Read in Translation, Want to Read the Original

As those of you who have been following my blog for a while probably already know, my first language is Portuguese. The first fiction book that I read in its entirety in English was Harry Potter and the Deathly Hallows by J.K. Rowling, because I didn’t want to wait for the translation. It was only after 2010, however, that I started reading the original versions of English books more recurrently. Nowadays, I don’t read the translations of books originally written in English anymore. Not only is it a great way to practise my English reading skills, but ordering books from the UK is also cheaper than to buy them in Portugal.

There are three books by English authors that I read the translation into Portuguese, but that I’m eager to read the original version of.


Pride and Prejudice by Jane Austen

I read the Portuguese translation of Pride and Prejudice, titled Orgulho e Preconceito, more or less 13 years ago. The heroine of the novel is Elizabeth Bennet. Her mother is eager to marry all of her five daughters. Elizabeth is playful, intelligent and witty, but she also makes quick judgements about people. One of them is Mr Darcy. The misunderstandings between the two of them are also a consequence of his prideful nature and of the importance he gives to social status. The believable characters are accompanied by great moments of satire.


1984 by George Orwell

Set during a time of perpetual war, government surveillance and public manipulation, 1984 is one of my favourite dystopian novels, although I’ve only read the translation into Portuguese, which has the same title. In this society, there is only one party, which is personified by the Big Brother. The main character, Winston Smith works for the Ministry of Truth. His job is to rewrite historical events. He has an affair with Julia, who doesn’t support the party.


Atonement by Ian McEwan

Atonement was the first book that I read by Ian Mc Ewan and the only one by the author that I read the translation into Portuguese, which is titled Expiação. The story begins in 1935, but it spans various decades. Briony, a young girl who wants to be a writer, misinterprets the relationship between her older sister, Cecilia, and Robbie. Her actions have terrible consequences, and she tries to atone for them. This is a book full of moments of joy, anger and sadness.

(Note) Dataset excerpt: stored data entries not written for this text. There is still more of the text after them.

Relaxed structures: MgCd2ZnS2O2

Films of MgCd2ZnS2O2 with (110) faces were cut to different thicknesses. Each has the bulk's composition, and bare surfaces. Indices refer to the conventional cell of the ordered crystal (Amm2). The in-plane lattice was held at the bulk's, and all atoms relaxed.

The (110) surface of MgCd2ZnS2O2 (Amm2), 3.5 Å film, relaxed in PBE:
16
Lattice="9.3587 0 0 0 9.5765 0 0 0 16.1887" pbc="T T F"
S 1.804 3.652 6.225
S 7.547 3.652 6.404
Cd 0.055 2.039 6.945
Cd 0.055 5.266 6.943
O 9.328 7.092 7.848
O 9.328 0.217 7.857
Zn 5.971 3.649 7.911
Mg 3.347 3.648 7.991
Mg 8.026 8.441 8.198
O 4.649 2.296 8.331
O 4.649 4.998 8.341
Zn 1.291 8.44 8.278
Cd 4.735 0.474 9.244
Cd 4.735 6.823 9.246
S 2.867 8.438 9.785
S 6.483 8.438 9.964

The (110) surface of MgCd2ZnS2O2 (Amm2), 5.2 Å film, relaxed in PBE:
24
Lattice="9.3587 0 0 0 9.5765 0 0 0 17.9369" pbc="T T F"
O 9.078 7.705 6.839
S 7.558 3.832 6.988
S 2.143 4.426 7.281
Cd 0.389 2.645 7.39
Cd 9.189 5.662 7.468
Mg 7.842 9.028 7.489
Zn 1.102 8.702 7.638
O 9.294 0.641 8.009
O 4.969 1.995 8.42
Cd 4.444 6.207 8.479
Mg 3.594 3.271 8.968
Zn 6.419 3.271 8.968
S 2.781 8.06 8.968
S 6.212 8.06 8.968
Cd 4.444 0.335 9.458
O 4.969 4.548 9.517
O 9.294 5.901 9.928
Zn 1.102 7.417 10.299
Mg 7.842 7.091 10.448
Cd 9.189 0.881 10.469
Cd 0.389 3.898 10.547
S 2.143 2.117 10.656
S 7.558 2.711 10.948
O 9.078 8.415 11.097

The (110) surface of MgCd2ZnS2O2 (Amm2), 7.0 Å film, relaxed in PBE:
32
Lattice="9.3587 0 0 0 9.5765 0 0 0 19.6851" pbc="T T F"
O 9.285 7.575 6.702
S 7.418 4.059 7.115
S 2.002 4.239 7.064
Cd 0.135 2.631 7.165
Mg 7.996 8.836 7.299
Zn 1.261 8.597 7.527
O 9.343 0.578 7.813
Cd 9.33 5.675 7.763
O 4.694 1.995 8.484
Cd 4.617 6.376 8.731
Zn 6.135 3.248 8.803
Mg 3.319 3.292 8.868
S 6.474 8.067 8.946
S 2.818 8.128 9.007
Cd 4.707 0.233 9.569
O 4.692 4.511 9.639
O 0.013 6.062 10.046
Cd 0.028 0.764 10.116
S 7.498 2.445 10.678
S 1.794 2.506 10.74
Mg 7.999 7.281 10.817
Zn 1.456 7.325 10.882
Cd 9.297 4.197 10.954
O 0.015 8.578 11.201
O 4.663 0.418 11.872
Cd 4.651 4.897 11.922
Zn 5.94 1.976 12.158
Mg 3.317 1.737 12.387
Cd 4.815 7.942 12.521
S 6.681 6.334 12.621
S 2.739 6.514 12.57
O 4.606 2.998 12.983

The (110) surface of MgCd2ZnS2O2 (Amm2), 8.7 Å film, relaxed in PBE:
40
Lattice="9.3587 0 0 0 9.5765 0 0 0 21.4333" pbc="T T F"
O 9.26 7.663 6.809
S 7.503 4.012 6.993
S 2.066 4.399 7.138
Cd 0.259 2.686 7.305
Mg 7.964 8.941 7.38
Zn 1.223 8.668 7.661
Cd 9.25 5.708 7.769
O 9.325 0.646 7.971
O 4.776 1.963 8.406
Cd 4.334 6.406 8.632
Zn 6.228 3.226 8.698
Mg 3.397 3.25 8.824
S 6.368 8.021 8.881
S 2.795 8.3 9.154
O 4.768 4.551 9.484
Cd 4.933 0.386 9.761
O 9.257 6.041 10.085
Cd 9.347 0.884 10.285
S 1.918 2.513 10.717
S 7.389 2.513 10.717
Zn 1.322 7.301 10.717
Mg 7.87 7.301 10.717
Cd 9.347 4.142 11.148
O 9.257 8.562 11.348
Cd 4.933 4.641 11.672
O 4.768 0.475 11.95
S 2.795 6.302 12.28
Mg 3.397 1.776 12.609
S 6.368 6.581 12.553
Zn 6.228 1.8 12.736
Cd 4.334 8.197 12.801
O 4.776 3.063 13.027
O 9.325 4.381 13.462
Cd 9.25 8.894 13.664
Zn 1.223 5.934 13.773
Cd 0.259 2.34 14.128
Mg 7.964 5.662 14.054
S 2.066 0.627 14.295
S 7.503 1.014 14.441
O 9.26 6.94 14.624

Have you read any of these books? Tell me in the comments!


4 thoughts on “Read in Translation, Want to Read the Original

  1. Emma says:

    I’ve read the three of them.

    Like you, English isn’t my native language.

    I tend to read books orginallu written in English in the original but there are limits. If the book is long, I tend to look for the French translation.
    It’s also difficult to read books with specific language (ex: books set on a boat, with the boating language, the ones with a lot of fishing…)

    And last but not least, SF can be difficult because of the creation of new worlds.

    Do you have the same issues when you read in English?

    Liked by 1 person

    • Susana_S_F says:

      Nowadays, I always read books written in English in the original, regardless of how long they are or their genre. The more I read them, the easier I find to do so! Maybe because my English vocabulary is getting better.
      The only books that I read in Portuguese now are those originally written in Portuguese of course, Spanish, Italian and (most of the times) French. I may be totally wrong, but I think that the more similar the languages are, the easier they are to translate.


      • Emma says:

        I also think that it’s easier to translate from one Latin language to the other.
        My Italian colleagues make the same mistake in English as French people.